Monitoring Reports and Research

These reports and research have been generated by Dr. Carter and partners, apply to the Yellowstone to Uintas Corridor and largely relate to livestock grazing issues. They provide a detailed insight into the problem with photos and quantitative data. You may download them at the links provided.

Bear River Range Habitat Assessment - This report assessed condition of various plant communities, riparian areas and collected data on the distribution of ground cover for numerous locations. It shows that habitats are degraded, largely by livestock grazing, to a point far from potential. Ground cover is greatly reduced leading to accelerated erosion and loss of water storage capacity in the watersheds. The Maps and Photos are also available for download.

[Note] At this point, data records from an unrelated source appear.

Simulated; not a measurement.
{"formula": "Pd5InAs", "space_group": "P4/mmm", "property": "Seebeck coefficient against doping and temperature", "of": {"carriers": "electrons"}, "method": {"name": "Boltzmann equation at a constant relaxation time, on r²SCAN's bands with spin–orbit coupling", "program": "The DFT code and BoltzTraP2 26.3.1", "known_error": "In our tests on six undoped semimetals at 300 K, it had the wrong sign in four, and missed the measured coefficients by 9 to 177 μV/K. In later tests with the DFT code on ScAs and WSi₂, whose bands overlap by over 1 eV, it had the right signs, and missed their small coefficients by up to 7 μV/K. Our only test on a doped crystal whose bands overlap by over 0.1 eV in r²SCAN was Cu₃SbSe₄, which is really a semiconductor, and there it missed measured coefficients by up to 340 μV/K."}, "notes": ["Each mass is that of one parabolic band with as many electrons and the same conductivity or Seebeck coefficient. Those are of the electrons alone, and count the undoped crystal's own among them.", "The values without an axis are for grains of all orientations side by side.", "While one sign of carrier conducts, the coefficient depends on how the relaxation time changes with energy, and not on its length. The second set of values has scattering in proportion to the density of states, which in doped crystals missed measurements by more, nearly always falling short, and sometimes had the wrong sign. Among undoped semimetals it had the measured sign in CoSi, NbP, NbAs, TaAs and ScAs, but on r²SCAN's bands not in Fe₂VAl.", "Doping only moves the Fermi level in the static crystal's bands, which is crude at 10²¹ per cm³. Phonon drag and polarons are left out, and whether the crystal can be so doped or so heated isn't calculated."], "caution": "Some of these results are doubtful; see the notes after them.", "structure": {"cell": {"a": 4.01, "c": 7.035}, "sites": [["Pd", "1a", 0, 0, 0], ["Pd", "4i", 0, 0.5, 0.2881], ["In", "1c", 0.5, 0.5, 0], ["As", "1b", 0, 0, 0.5]], "relaxed_in": "r²SCAN", "starting_structure": "a calculated one from the Materials Project"}, "values": {"net_doping_per_cm3": [1e+18, 1e+19, 1e+20, 1e+21], "seebeck_coefficient_microvolt_per_K": {"300 K": [-2, -2, -2, -2], "600 K": [-1, -1, -1, -6], "900 K": [0, 0, -1, -11]}, "seebeck_coefficient_with_scattering_by_density_of_states_microvolt_per_K": {"300 K": [5, 6, 6, 12], "600 K": [12, 12, 13, 17], "900 K": [15, 15, 16, 19]}, "seebeck_coefficient_by_axis_microvolt_per_K": {"a": {"300 K": [-2, -2, -2, -3], "600 K": [-1, -1, -1, -7], "900 K": [0, 0, -1, -12]}, "c": {"300 K": [-2, -2, -2, -1], "600 K": [-1, -1, -1, -5], "900 K": [0, 0, -1, -9]}}, "conductivity_over_relaxation_time_1e18_per_ohm_m_s": {"300 K": [220, 220, 220, 220], "600 K": [220, 220, 220, 220], "900 K": [230, 230, 230, 230]}, "conductivity_over_relaxation_time_by_axis_1e18_per_ohm_m_s": {"a": {"300 K": [190, 190, 190, 200], "600 K": [190, 190, 190, 200], "900 K": [200, 200, 200, 200]}, "c": {"300 K": [270, 270, 270, 270], "600 K": [270, 270, 270, 280], "900 K": [280, 280, 280, 280]}}, "undoped_seebeck_coefficient_microvolt_per_K": {"300 K": -2, "600 K": -1, "900 K": 0}, "undoped_seebeck_coefficient_with_scattering_by_density_of_states_microvolt_per_K": {"300 K": 5, "600 K": 12, "900 K": 15}, "undoped_seebeck_coefficient_by_axis_microvolt_per_K": {"a": {"300 K": -2, "600 K": -1, "900 K": 0}, "c": {"300 K": -2, "600 K": -1, "900 K": 0}}, "undoped_conductivity_over_relaxation_time_1e18_per_ohm_m_s": {"300 K": 220, "600 K": 220, "900 K": 230}, "undoped_conductivity_over_relaxation_time_by_axis_1e18_per_ohm_m_s": {"a": {"300 K": 190, "600 K": 190, "900 K": 200}, "c": {"300 K": 270, "600 K": 270, "900 K": 280}}, "undoped_carriers_of_each_sign_per_cm3": {"300 K": 1.7e+21, "600 K": 1.8e+21, "900 K": 1.9e+21}, "fermi_level_above_the_conduction_band_bottom_eV": {"300 K": [0.87, 0.87, 0.88, 0.97], "600 K": [0.87, 0.87, 0.88, 0.96], "900 K": [0.86, 0.86, 0.87, 0.95]}, "conductivity_mass_in_electron_masses": {"300 K": [0.57, 0.57, 0.58, 0.65], "600 K": [0.59, 0.59, 0.6, 0.66], "900 K": [0.61, 0.61, 0.61, 0.66]}, "seebeck_mass_in_electron_masses": {"300 K": [0.81, 0.81, 0.81, 0.81], "600 K": [0.82, 0.83, 0.84, 1.0], "900 K": [0.92, 0.92, 0.94, 1.2]}, "highest_power_factor_over_relaxation_time_1e10_W_per_m_K2_s": {"300 K": 0.12, "600 K": 0.93, "900 K": 2.8}, "doping_at_that_power_factor_per_cm3": {"300 K": 1e+21, "600 K": 1e+21, "900 K": 1e+21}, "seebeck_coefficient_at_that_power_factor_microvolt_per_K": {"300 K": -2, "600 K": -6, "900 K": -11}, "overlap_of_these_bands_eV": 1.89}, "ground_state": {"method": "r²SCAN", "program": "dft", "energy_above_hull_meV_per_atom": 0, "magnetic_order": "none"}, "notes_on_the_results": {"notes": ["The undoped crystal's own electrons and holes change the coefficient by 10 μV/K or more up to 10²¹ per cm³ at 300 K, up to 10²¹ at 600 K and up to 10²¹ at 900 K, and the second set's often at heavier doping and lower temperature too. Those values hang on the overlap, and on giving electrons and holes the same relaxation time. r²SCAN can close a real gap.", "The bands have an overlap of 1.89 eV, against an overlap of 1.91 eV without spin–orbit coupling. A narrow gap or an overlap can change much with the method, and these results with it.", "Within 0.3 eV of their bottom, the conduction bands have minima at a point near k = (0.45, 0.45, 0) (4 valleys). Here k is in the reciprocal axes of the conventional cell. Valleys with a barrier of under 15 meV between them count as one.", "BoltzTraP2 interpolated the bands from 820 k-points that symmetry leaves distinct, and misses further points in and around the overlap by about 9 meV.", "If the real crystal has a gap, even HSE06 may leave it too narrow or closed, since the structure was relaxed without one, which can move the bonds that set it.", "The undoped values hang on the overlap, and the coefficient above all on the assumption that electrons and holes have the same relaxation time. At 300 and 600 K the two sets disagree even in its sign, so the bands alone don't settle it.", "The highest power factor is sought among the dopings of 10¹⁷ to 10²¹ per cm³ that give the coefficient the carriers' own sign, and leave the Fermi level within 0.5 eV of the overlap. At 300, 600 and 900 K it is still rising at one of those limits. At 300, 600 and 900 K its coefficient is under 100 μV/K in size, so the carriers' own conduction of heat would leave a poor thermoelectric."]}, "run_times": {"this_property": ["r²SCAN+SOC single point with band energies, 4 runs (7 atoms, 432 k-points): from 15 s (bands at 50 k-points) to 40 s (bands at 274 k-points) on 16 vCPUs (AMD EPYC), summing to 1.9 min.", "BoltzTraP2, band interpolation and Boltzmann transport (7 atoms, 13 bands, 820 irreducible k-points): 33 s on 4 vCPUs (AMD EPYC).", "BoltzTraP2, band interpolation and search for valleys (7 atoms, 13 bands, 820 irreducible k-points): 28 s on 4 vCPUs (AMD EPYC).", "Together these used 34 vCPU-minutes."]}}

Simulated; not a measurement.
{"formula": "Y2CoPt3Ga4", "space_group": "P-4m2", "property": "relaxed structure and formation energy", "method": {"name": "r²SCAN", "program": "dft", "known_error": "On magnetic metals in our tests, it missed measured formation enthalpies by 0.08 eV per atom and volumes by 2% on average. Its competing phases and elements may have used any of our builds. Put on one zero, their energies agreed within 0.13 meV per atom in nine of ten, but about one magnetic run in fifty ended in another state."}, "notes": ["A learned potential took the relaxation's first steps, and DFT finished it. No distortion of lower symmetry was looked for, except any that an order of spins or orbitals brings, so the crystal may be unstable against one.", "The values with spin–orbit coupling rest on a further run, with no atom moved and the spins started along c. All the others leave it out.", "The hull is built from a list of measured and predicted phases of these elements, in the same method. Most of those were relaxed by a learned potential and then loosely by DFT, which in a few left the potential's cell as it was.", "In our tests the cohesive energies of 22 transition metals missed by 0.4 eV per atom on average, and a compound carries its elements' errors in proportion.", "The states at the Fermi level are averaged over about 0.1 eV.", "A label such as Pt1 counts that element's sites, in the structure's order.", "The formation energy is relative to hcp Y (ferromagnetic in r²SCAN, unlike the real metal; the moments lower that metal by about 40 meV per Y atom), ferromagnetic fcc Co (lower in r²SCAN than its usual form), fcc Pt and α-Ga.", "Our list of phases has no other structure of this formula, so none was compared.", "r²SCAN puts the magnetic metals Cr, Fe and Co too low in energy beside many of their compounds, so one that has been made can seem unstable, most of all where that element is among its competing phases. In our tests, the formation energies of CoSb, Co₂P, Zr₂Co, HfCo₂, FeGe, FeSi and Cr₃Si lay about 0.1 to 0.2 eV per atom above measured ones, but those of Pt's alloys with Cr or Fe (CrPt₃, FePt, FePt₃ and Fe₃Pt) lay about as far below.", "r²SCAN can give a metal moments that are too large, or that the real one lacks, and can choose the wrong order."], "values": {"formation_energy_eV_per_atom": -0.889, "energy_above_hull_meV_per_atom": 46, "cohesive_energy_eV_per_atom": 5.03, "band_gap_eV": 0.0, "states_at_fermi_level_per_eV_per_atom": 0.58, "unenhanced_sommerfeld_coefficient_mJ_per_K2_per_mol_of_atoms": 1.36, "density_g_per_cm3": 10.21, "volume_Å3_per_atom": 17.9, "magnetic_order": "antiferromagnetic", "kind_of_order_is_decided_in_this_method": true, "net_moment_μB_per_formula_unit": 0.0, "formation_energy_with_spin_orbit_eV_per_atom": -0.88, "band_gap_with_spin_orbit_eV": 0.0, "states_at_fermi_level_with_spin_orbit_per_eV_per_atom": 0.52, "dimensions_of_bonding": 3, "is_polar": false, "nearest_neighbours_Å": {"Co–Ga": 2.45, "Pt–Ga": 2.45, "Y–Ga": 3.15}, "neighbours": {"Y": "8 Ga (4 at 3.15 and 4 at 3.43 Å), 6 Pt (4 at 3.17 and 2 at 3.27 Å) and 2 Co at 3.27 Å", "Co": "4 Ga at 2.45 Å, 4 Pt at 2.91 Å and 4 Y at 3.27 Å [distorted cuboctahedron]", "Pt1": "4 Ga at 2.45 Å, 4 Co at 2.91 Å and 4 Y at 3.27 Å [distorted cuboctahedron]", "Pt2": "5 Ga (1 at 2.47 and 4 at 2.54 Å) and 4 Y at 3.17 Å", "Ga1 and Ga2": "4 Pt at 2.54 Å, 4 Ga at 2.91 Å and 4 Y at 3.43 Å [distorted cuboctahedron]", "Ga3": "2 Co at 2.45 Å, 3 Pt (2 at 2.45 and 1 at 2.47 Å) and 4 Y at 3.15 Å"}, "lowest_mixture_of_other_formulas": [{"formula": "Y4Pt7Ga6", "space_group": "Im-3m", "share_of_atoms": 0.425, "formation_energy_eV_per_atom": -1.127, "structure_is_from": "our own calculations"}, {"formula": "YPtGa2", "space_group": "Cmcm", "share_of_atoms": 0.3, "formation_energy_eV_per_atom": -1.015, "structure_is_by_analogy": true}, {"formula": "YPt2Ga4", "space_group": "Pnma", "share_of_atoms": 0.175, "formation_energy_eV_per_atom": -0.869, "structure_is_from": "Alexandria"}, {"formula": "Co", "share_of_atoms": 0.1}], "energy_above_that_mixture_meV_per_atom": 46}, "structure": {"cell": {"a": 4.112, "c": 10.59}, "sites": [["Y", "2g", 0, 0.5, 0.2404], ["Co", "1a", 0, 0, 0], ["Pt", "1b", 0.5, 0.5, 0], ["Pt", "2g", 0, 0.5, 0.6403], ["Ga", "1c", 0.5, 0.5, 0.5], ["Ga", "1d", 0, 0, 0.5], ["Ga", "2g", 0, 0.5, 0.8736]], "relaxed_in": "r²SCAN", "before_relaxation": {"source": "a calculated one from the Alexandria database", "space_group": "P-4m2", "cell": {"a": 4.088, "c": 10.882}, "sites": [["Y", "2g", 0, 0.5, 0.2394], ["Co", "1a", 0, 0, 0], ["Pt", "1b", 0.5, 0.5, 0], ["Pt", "2g", 0, 0.5, 0.6433], ["Ga", "1c", 0.5, 0.5, 0.5], ["Ga", "1d", 0, 0, 0.5], ["Ga", "2g", 0, 0.5, 0.8732]]}}, "run_times": {"relaxation_and_ground_state": ["The learned potential PET-OMat, first guess at the structure, which DFT may not use (10 atoms): 16 s on 4 vCPUs (AMD EPYC).", "r²SCAN single point, 12 runs (10 atoms): from 15 s (196 k-points, light settings) to 2.0 min (486 k-points, spin-polarised) on 4 vCPUs (AMD EPYC), summing to 9.8 min.", "r²SCAN single point, 7 runs (20 atoms, spin-polarised): from 18 s (100 k-points, light settings) to 70 s (240 k-points) on 16 vCPUs (AMD EPYC), summing to 3.6 min.", "r²SCAN relaxation, 6 runs (spin-polarised): from 22 s (10 atoms, 200 k-points, 5 steps) to 2.1 min (20 atoms, 240 k-points, 6 steps) on 16 vCPUs (AMD EPYC), summing to 5.3 min.", "r²SCAN relaxation (20 atoms, 120 k-points, spin-polarised, 8 steps): 17 min on 16 vCPUs (AMD EPYC).", "r²SCAN relaxation (20 atoms, 240 k-points, spin-polarised, 8 steps): 15 min on 32 vCPUs (AMD EPYC).", "r²SCAN single point, 2 runs (20 atoms, spin-polarised): 4.0 min (270 k-points) and 5.7 min (240 k-points) on 16 vCPUs (AMD EPYC).", "r²SCAN single point with band energies (20 atoms, 240 k-points, bands at 147 k-points, spin-polarised): 2.2 min on 16 vCPUs (AMD EPYC).", "r²SCAN single point with density of states (20 atoms, 72 k-points, 576-point k-mesh for the density of states, spin-polarised): 97 s on 16 vCPUs (AMD EPYC).", "r²SCAN+SOC single point with density of states (20 atoms, 72 k-points, 576-point k-mesh for the density of states): 2.4 min on 16 vCPUs (AMD EPYC).", "Together these used 20 vCPU-hours."]}}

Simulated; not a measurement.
{"formula": "Y12Zn6Sn", "space_group": "Im-3", "property": "relaxed structure and formation energy", "method": {"name": "r²SCAN", "program": "dft", "known_error": "On alloys and other crystals with few anions or none in our tests, it missed measured formation enthalpies by 0.05 eV per atom and volumes by 1.5% on average. Its competing phases and elements may have used any of our builds. Put on one zero, their energies agreed within 0.13 meV per atom in nine of ten, but about one magnetic run in fifty ended in another state."}, "notes": ["A learned potential took the relaxation's first steps, and DFT finished it. No distortion of lower symmetry was looked for, except any that an order of spins or orbitals brings, so the crystal may be unstable against one.", "The values with spin–orbit coupling rest on a further run, with no atom moved. All the others leave it out.", "The hull is built from a list of measured and predicted phases of these elements, in the same method. Most of those were relaxed by a learned potential and then loosely by DFT, which in a few left the potential's cell as it was.", "In our tests the cohesive energies of 22 transition metals missed by 0.4 eV per atom on average, and a compound carries its elements' errors in proportion.", "The states at the Fermi level are averaged over about 0.1 eV.", "The formation energy is relative to hcp Y (ferromagnetic in r²SCAN, unlike the real metal; the moments lower that metal by about 40 meV per Y atom), hcp Zn and grey Sn.", "Our list of phases has no other structure of this formula, so none was compared.", "r²SCAN puts grey tin, the reference for Sn, about 0.1 eV per atom too far below white tin, the metal (against the real difference in Mehl et al., arXiv:2010.07168). So a metal's formation energy can be about 0.1 eV too high for each Sn atom, as our fit to measured intermetallics also finds, with a wide scatter. That changes its energy above the hull only where elemental Sn is a competing phase."], "structure": {"cell": {"a": 10.03}, "sites": [["Y", "24g", 0, 0.1912, 0.2941], ["Zn", "12e", 0.1217, 0, 0.5], ["Sn", "2a", 0, 0, 0]], "relaxed_in": "r²SCAN", "before_relaxation": {"source": "a calculated one from the Alexandria database", "space_group": "Im-3", "cell": {"a": 10.043}, "sites": [["Y", "24g", 0, 0.191, 0.2914], ["Zn", "12e", 0.1233, 0, 0.5], ["Sn", "2a", 0, 0, 0]]}}, "values": {"formation_energy_eV_per_atom": -0.299, "energy_above_hull_meV_per_atom": 77, "cohesive_energy_eV_per_atom": 3.54, "band_gap_eV": 0.0, "states_at_fermi_level_per_eV_per_atom": 0.58, "unenhanced_sommerfeld_coefficient_mJ_per_K2_per_mol_of_atoms": 1.37, "density_g_per_cm3": 5.19, "volume_Å3_per_atom": 26.56, "magnetic_order": "none", "formation_energy_with_spin_orbit_eV_per_atom": -0.299, "band_gap_with_spin_orbit_eV": 0.0, "states_at_fermi_level_with_spin_orbit_per_eV_per_atom": 0.58, "dimensions_of_bonding": 3, "is_polar": false, "nearest_neighbours_Å": {"Zn–Zn": 2.44, "Y–Zn": 2.79, "Y–Sn": 3.52}, "neighbours": {"Y": "4 Zn (1 at 2.79, 2 at 3.07 and 1 at 3.55 Å), 1 Sn at 3.52 Å and 9 Y (4 at 3.67, 4 at 3.73 and 1 at 3.84 Å)", "Zn": "1 Zn at 2.44 Å and 8 Y (2 at 2.79, 4 at 3.07 and 2 at 3.55 Å)", "Sn": "12 Y at 3.52 Å [icosahedron]"}, "lowest_mixture_of_other_formulas": [{"formula": "Y2Zn", "space_group": "Pnma", "share_of_atoms": 0.684, "formation_energy_eV_per_atom": -0.273, "structure_is_from": "OQMD"}, {"formula": "YZn", "space_group": "Pm-3m", "share_of_atoms": 0.175, "formation_energy_eV_per_atom": -0.385, "structure_is_from": "the Materials Project"}, {"formula": "Y5Sn3", "space_group": "P6_3/mcm", "share_of_atoms": 0.14, "formation_energy_eV_per_atom": -0.866, "structure_is_from": "the Materials Project"}], "energy_above_that_mixture_meV_per_atom": 77}, "notes_on_the_results": {"notes": ["No lower state came from starting with parallel or opposed spins."]}, "run_times": {"relaxation_and_ground_state": ["The learned potential PET-MAD, first guess at the structure, which DFT may not use (19 atoms): 16 s on 4 vCPUs (Intel Xeon).", "r²SCAN single point, 5 runs (19 atoms): from 12 s (4×4×4 k-mesh, light settings) to 34 s (4×4×4 k-mesh, spin-polarised, light settings) on 4 vCPUs (Intel Xeon), summing to 2.2 min.", "r²SCAN single point, 6 runs: from 5 s (19 atoms, 6×6×6 k-mesh) to 41 s (19 atoms, 4×4×4 k-mesh, spin-polarised, light settings) on 16 vCPUs, summing to 1.9 min.", "r²SCAN relaxation (19 atoms, 5×5×5 k-mesh, 4 steps): 10 s on 16 vCPUs (Intel Xeon).", "r²SCAN single point with band energies (19 atoms, 5×5×5 k-mesh, bands at 35 k-points): 13 s on 16 vCPUs (AMD EPYC).", "r²SCAN single point with density of states (19 atoms, 32 k-points, 256-point k-mesh for the density of states): 12 s on 16 vCPUs (Intel Xeon).", "r²SCAN+SOC single point with density of states (19 atoms, 32 k-points, 256-point k-mesh for the density of states): 23 s on 16 vCPUs (AMD EPYC).", "Together these used 55 vCPU-minutes."]}}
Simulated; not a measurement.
{"formula": "Sr2Sn", "space_group": "Pnma", "property": "surface energy and band edges", "of": {"face": "(1 0 0)", "termination": "Sr, with Sr at 1.13 Å and 2 Sn at 1.94 Å beneath it as cut"}, "method": {"name": "r²SCAN on a slab, with HSE06 for the band edges that are marked so", "program": "dft", "known_error": "In our tests on ten faces, ionisation energies were on average 0.4 eV off in HSE06 and 0.8 in r²SCAN, and up to 1.1 and 1.7 too low (MgO), and seven faces' affinities 0.3 and 0.4 eV off on average, and up to 0.9 and 1.2; the surface energy is untested."}, "notes": ["The cut breaks 18.4 Sr–Sr (3.95 to 4.47 Å) and 11.0 Sr–Sn (3.42 to 3.62 Å) bonds per nm², for the two new faces together.", "The Sr–Sr pairs were taken for bonds by their distances alone. Here those atoms are at most weakly bonded to each other, so those pairs are better read as contacts.", "The slab is bare and stoichiometric. A learned potential (PET-OMat) chose its cut and starting positions, from which r²SCAN relaxed it, with its middle held. A reconstruction may have been missed.", "The values leave out spin–orbit coupling."], "caution": "The crystal's structure or ground state is in some doubt; see the notes after the results.", "structure": {"cell": {"a": 8.462, "b": 5.377, "c": 10.102}, "sites": [["Sr", "4c", 0.0205, 0.25, 0.1793], ["Sr", "4c", 0.1544, 0.25, 0.5745], ["Sn", "4c", 0.2518, 0.25, 0.8941]], "relaxed_in": "r²SCAN", "starting_structure": "a measured one from the Crystallography Open Database", "slab": {"atoms": 36, "thickness_A": 25.4, "surface_cell": {"a": 5.38, "b": 10.1, "gamma": 90.0}}}, "values": {"surface_energy_J_per_m2": 0.58, "ionisation_energy_eV": 2.29, "electron_affinity_eV": 1.77, "ionisation_energy_hse06_eV": 2.35, "electron_affinity_hse06_eV": 1.76, "gap_at_face_eV": 0.52, "tensile_surface_stress_averaged_over_directions_N_per_m": 0.8, "outer_atoms_move_out_from_slab_middle_A": {"Sr": -0.38}}, "ground_state": {"method": "r²SCAN", "program": "dft", "energy_above_hull_meV_per_atom": 0, "magnetic_order": "none"}, "notes_on_the_results": {"notes": ["Another cut of this face gives 0.68 J/m².", "The remaining notes are on the crystal's structure and ground state.", "Learned potentials relaxed some other structures of this formula and put them higher, and DFT didn't calculate them, so one may still be lower.", "At its size, the gap in r²SCAN is typically 20 to 40% too narrow, by our tests, and can be under half the real one."]}, "run_times": {"this_property": ["The learned potential PET-OMat, first guess at the structure, which DFT may not use (12 atoms): 9 s on 4 vCPUs (AMD EPYC).", "The learned potential PET-OMat, screening and relaxations of candidate slabs, 3 runs (at most 128 atoms): from 51 s (1 face) to 4.1 min (13 faces) on 16 vCPUs (AMD EPYC), summing to 6.4 min.", "r²SCAN relaxation in a fixed cell, 11 runs (cell with vacuum): from 19 s (24 atoms, 15 k-points, 5 steps) to 62 s (36 atoms, 21 k-points, 4 steps) on 16 vCPUs (AMD EPYC), summing to 6.4 min.", "r²SCAN single point, 11 runs: from 18 s (24 atoms, 18 k-points, cell with vacuum) to 59 s (36 atoms, 24 k-points, cell with vacuum) on 16 vCPUs (AMD EPYC), summing to 5.7 min.", "r²SCAN single point, 8 runs: from 17 s (12 atoms, 72 k-points) to 54 s (24 atoms, 8 k-points, cell with vacuum) on 4 vCPUs (AMD EPYC), summing to 4.3 min.", "r²SCAN single point with band energies, 5 runs (36 atoms, cell with vacuum): from 48 s (18 k-points, bands at 18 k-points) to 84 s (55 k-points, bands at 18 k-points) on 16 vCPUs (AMD EPYC), summing to 5.2 min.", "r²SCAN single point with band energies, 2 runs (12 atoms, bands at 1 k-point): 16 s (32 k-points) and 16 s (54 k-points) on 4 vCPUs (AMD EPYC).", "HSE06 single point with band energies (12 atoms, 32 k-points, bands at 2 k-points): 21 s on 32 vCPUs (AMD EPYC).", "HSE06 single point, 5 runs (24 atoms, cell with vacuum): from 4.8 min (6 k-points) to 45 min (8 k-points) on 16 vCPUs (AMD EPYC), summing to 76 min.", "Together these used 27 vCPU-hours.", "These runs were for 5 cuts of its faces together."]}}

Duck Creek Allotment 2005 - This is the original assessment of current forage production and utilization by livestock showing a large reduction from potential production due to overstocking and lack of rest for plants to recover.

Duck Creek Allotment Riparian Monitoring 2008 - An assessment of riparian condition and utilization by livestock showing photodocumentation of numerous locations and stubble heights along the greenline greatly exceeding the standard. BLM never monitored the standard and did away with it after we documented the failure of permittees to ever meet it on any location.

Duck Creek Allotment Riparian Monitoring 2012 - This report summarizes the extreme utilization, stream bank alteration by livestock trampling and greenline stubble height in the second year following implementation of new upland water developments and a four pasture deferred grazing system. Those changes were claimed by BLM to reduce riparian use and allow stream banks to recover. The report documents those claims were false as anyone who studies the science would understand.

Duck Creek Allotment Summary 2005 thru 2012 - This 2013 report presents the results of 8 years of data collection demonstrating the complete failure of BLM’s upland water development and four pasture grazing system in protecting streams and streamside areas.   Use levels in stream areas remained the same prior to and following installation of water troughs and new pasture fences that further fragment sage grouse and pronghorn habitat.

Paris Creek E. Coli Investigation 2017 - Over the summer and fall of 2016, Yellowstone to Uintas Connection and Western Watersheds Project measured levels of E. coli and fecal coliform in Paris Creek, Idaho. The study found that areas downstream of livestock grazing exceeded legal levels of E. coli contamination on a number of occasions. To meet E. coli standards, we recommend the state enforce certain Best Management Practices, such as to include access control, fencing, pipelines and spring developments, and riparian forest buffers. Furthermore, the best practice to prevent excessive contamination is to fence out livestock from the stream itself.

Rich County Assessment 2001 - This assessment looked at several allotments in Rich County, Utah. It documented riparian over use, high sediment impacts in streams and other damage by livestock. It also measured current forage capacity showing it reduced significantly from potential.

Spatial Analysis of Livestock Grazing and Forest Service Management in the High Uintas Wilderness, Utah 2020 - This paper reveals the damage being done to our watersheds and the Uinta Wilderness by grazing tens of thousands of domestic sheep on steep slopes and in areas not suitable for grazing due to erosion hazard, damage to streams and lakes, and displacement of wildlife. Dr. Carter has spent decades exploring this Wilderness and surveying the damage caused by grazing livestock here. This paper and its analysis expose the Forest Service for its lack of management and protection of these values even though their own scientists first documented the damage in the 1960's.

West Fork Black’s Fork Assessment 2006 - This report presents the results of Dr. Carter’s many survey trips into the Uinta Wilderness to collect data on watershed condition and document damage resulting from grazing and trailing thousands of sheep in this high elevation and sensitive environment.   Watersheds that are not grazed by sheep are use for comparison. To date about 100,000 acres have been surveyed and additional data will be added from later surveys. Forest Service research in the 1970’s said these areas were not suitable for grazing, yet it continues.